Clearly the swing is much bigger on the premium card. If you take a “one now, one later” approach, you should definitely prioritize the premium card now:

  • Aeroplan Reserve Card now at 150,000 points + Aeroplan Card later at 50,000 points = total of 200,000 points
  • Aeroplan Card now at 75,000 points + Aeroplan Reserve Card later at 75,000 points = total of 150,000 points

Likewise, I’d look to nab the Platinum Card before a Bonvoy card. With an extra 85,000 MR points on the table compared to before, nobody’s going to miss an extra 40,000 Bonvoy points.

Here’s an extremely subjective breakdown of the value you might expect to lose by applying for each card at a later date – and therefore, what you’d gain by applying now:

Card

Current Best Offer

Projected Future Offer

Approximate Value Difference

Aeroplan Business Reserve

150,000 Aeroplan points

75,000 Aeroplan points

$1,575

Aeroplan Reserve

150,000 Aeroplan points

75,000–100,000 Aeroplan points

$1,050–1,575

Platinum

150,000 MR points

60,000–100,000 MR points

$462–1,342

Aeroplan

75,000 Aeroplan points

20,000–50,000 Aeroplan points

$525–1,155

Air Miles Reserve

7,500 Air Miles

2,000–3,000 Air Miles

$525–675

Business Platinum

100,000 MR points

75,000–100,000 MR points

$0–550

Business Gold

60,000 MR points

40,000 MR points

$440

Business Edge

55,000 MR Select points

40,000 MR Select points

$225

Bonvoy

105,000 Bonvoy points

65,000 Bonvoy points

$225

Bonvoy Business

105,000 Bonvoy points

65,000 Bonvoy points

$225

Even if the premium cards settle long-term around 100,000 points, higher than they were before, you’d still be giving up 50,000 points, worth $1,000+, by putting those cards off. After all, the bigger they come, the harder they fall.

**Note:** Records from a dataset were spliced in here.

Computed properties of HfMoC (Fmmm)

The starting structure is that of Ta2Si (I4/mcm), with Ta replaced by equal parts of Hf and Mo and Si replaced by C in one ordered arrangement.

The geometry is from PBEsol (our DFT code, 420 eV cutoff) under symmetry constraints. Values from the hybrid HSE06 (our DFT code) follow a separate relaxation.

Computing times, on virtual CPUs of a shared AMD EPYC server
Method | k-points | One run
PBEsol (our DFT code) | 10×10×10 | 50 s on 1 CPU
r2SCAN (our DFT code) | 10×10×10 | 91 s on 1 CPU
r2SCAN-L (VASP) | 10×10×10 | not given
HSE06 (our DFT code) | 8×8×8 | 46 s on 6 CPUs
PBEsol+DMFT (w2dynamics) | 10×10×10 | not given
One run is the wall time to compute the 6-atom cell from scratch, at fixed geometry with those k-points, plus any analysis of its bands, orbitals and charges, which differs between methods. DMFT's k-points and times are for primitive cells, which can have fewer atoms, and one run covers its bands and all the iterations of its loop.

The formation energy's elemental references include diamond-cubic C. The plasma energy is the unscreened one, from the bands' slopes on the Fermi surface, which was sampled on a fine grid of its own, and not on the k-mesh. It is not the plasmon's energy, which is shifted by transitions between bands. Among metals that have been measured, Drude fits to optical data mostly come within 10% of such values for simple and noble metals. They are up to about 40% lower for transition metals and their compounds, and lower still for strongly correlated ones. The mean over directions is a root mean square. Spin-orbit coupling can matter with Hf: in tests on metals with 5d elements, it lowered the plasma energy by 5% typically and 17% at most. The resistivity is only the part that phonons cause in a perfect, ordered crystal, by the Boltzmann equation with harmonic phonons and no thermal expansion. In tests, half of 74 compounds measured 1.1 to 2 times r2SCAN's value, or 1.2 to 2.1 times PBEsol's, in part from their defects. A quarter measured more, carbides often several times as much, and a few about a third less than was computed. Spin-orbit coupling is left out, and can matter with Hf: in tests with Ta, W, Re, Ir and Pt, leaving it out put the resistivity 4 to 36% low. The mean over directions is the inverse of the mean conductivity, and is near a polycrystal's value. HSE06 tends to make a metal's bands too wide and its moments too large, so a GGA is often nearer to measurement.

The crystal is orthorhombic (Fmmm). Its primitive cell in fractional coordinates:
a, b, c = 5.494, 4.61, 4.66 Å; α, β, γ = 72.69°, 53.23°, 54.08°
C 0.25 0.25 0.25
C 0.75 0.75 0.75
Mo 0.3232 0.6768 0.3232
Mo 0.6768 0.3232 0.6768
Hf 0.1776 0.1776 0.8224
Hf 0.8224 0.8224 0.1776

Formation energy (eV/atom): PBEsol gives −0.072, HSE06 gives 0.025
Volume per atom (Å³): PBEsol gives 12.71, HSE06 gives 12.89
Resistivity from phonons at 300 K (mean over directions), in μΩ cm: PBEsol gives 42.2
Drude plasma energy (mean over directions), in eV: PBEsol gives 4.40

It has no band gap in PBEsol, and the states at the Fermi level are mainly Mo d and Hf d. It has none in HSE06 either. Dynamical mean-field theory (PBEsol+DMFT in w2dynamics; U = 3.2 eV and J = 0.53 eV on Mo d) describes the paramagnet at 600 K. Such results depend on U and J. The paramagnet is a Fermi liquid. It has a mass enhancement of 1.1 and no large unscreened d moment.

At 0 K, PBEsol finds no imaginary vibration in a supercell of 384 atoms, though r2SCAN in our DFT code finds an imaginary vibration in a supercell of 384 atoms, which may only come from too few k-points.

Crystal record: CoV2C2 (Pnnm)

The starting structure is that of V2IrB2 (Pnnm), with Ir replaced by Co, and B replaced by C.

Method
VASP relaxed the atoms and the lattice in PBE, with PBE PAW potentials (C, V_pv, Co), a 520 eV cutoff, Gaussian smearing of 0.1 eV and 4×3×9 k-points along the computed cell's own vectors. The spins are collinear and spin–orbit coupling is left out, so no moment has an orbital part. An atom's moment is the part within a sphere round it, so the atoms' moments needn't add up to the cell's.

Maybe it’s a fool’s errand trying to forecast where the industry will go in the future, but generally speaking, I’d say that a great boost on a great card is a stronger play than a good boost on a good card.

Summer of Amex Number Cruncher

Clearly there’s no one answer – that’s why this is such an interesting question!

Play around with the parameters that capture your constraints, and let the numbers speak for themselves.

Points Valuations
MR
MR Select
Aeroplan
Bonvoy
Air Miles
Settings
Keeper Card

Spend Categories


Card Net Gain ↕ Return on Spend ↕ Return on Fees ↕

Conclusion

As much as we like to hype up every amazing credit card offer, it's never as simple as just getting the biggest and best ones out there. With so many glistening signup bonuses this summer, we can never quite catch them all, and it can be very overwhelming trying to analyze everything.

With less than three weeks left before these offers end on August 3, 2021, the clock is ticking to get your plan in place.

Because these offers are so short-lived, you'll have to take on the fees and spend concurrently. Don't bite off more than you can chew, and be sure to prioritize the opportunities that will bring you the most value.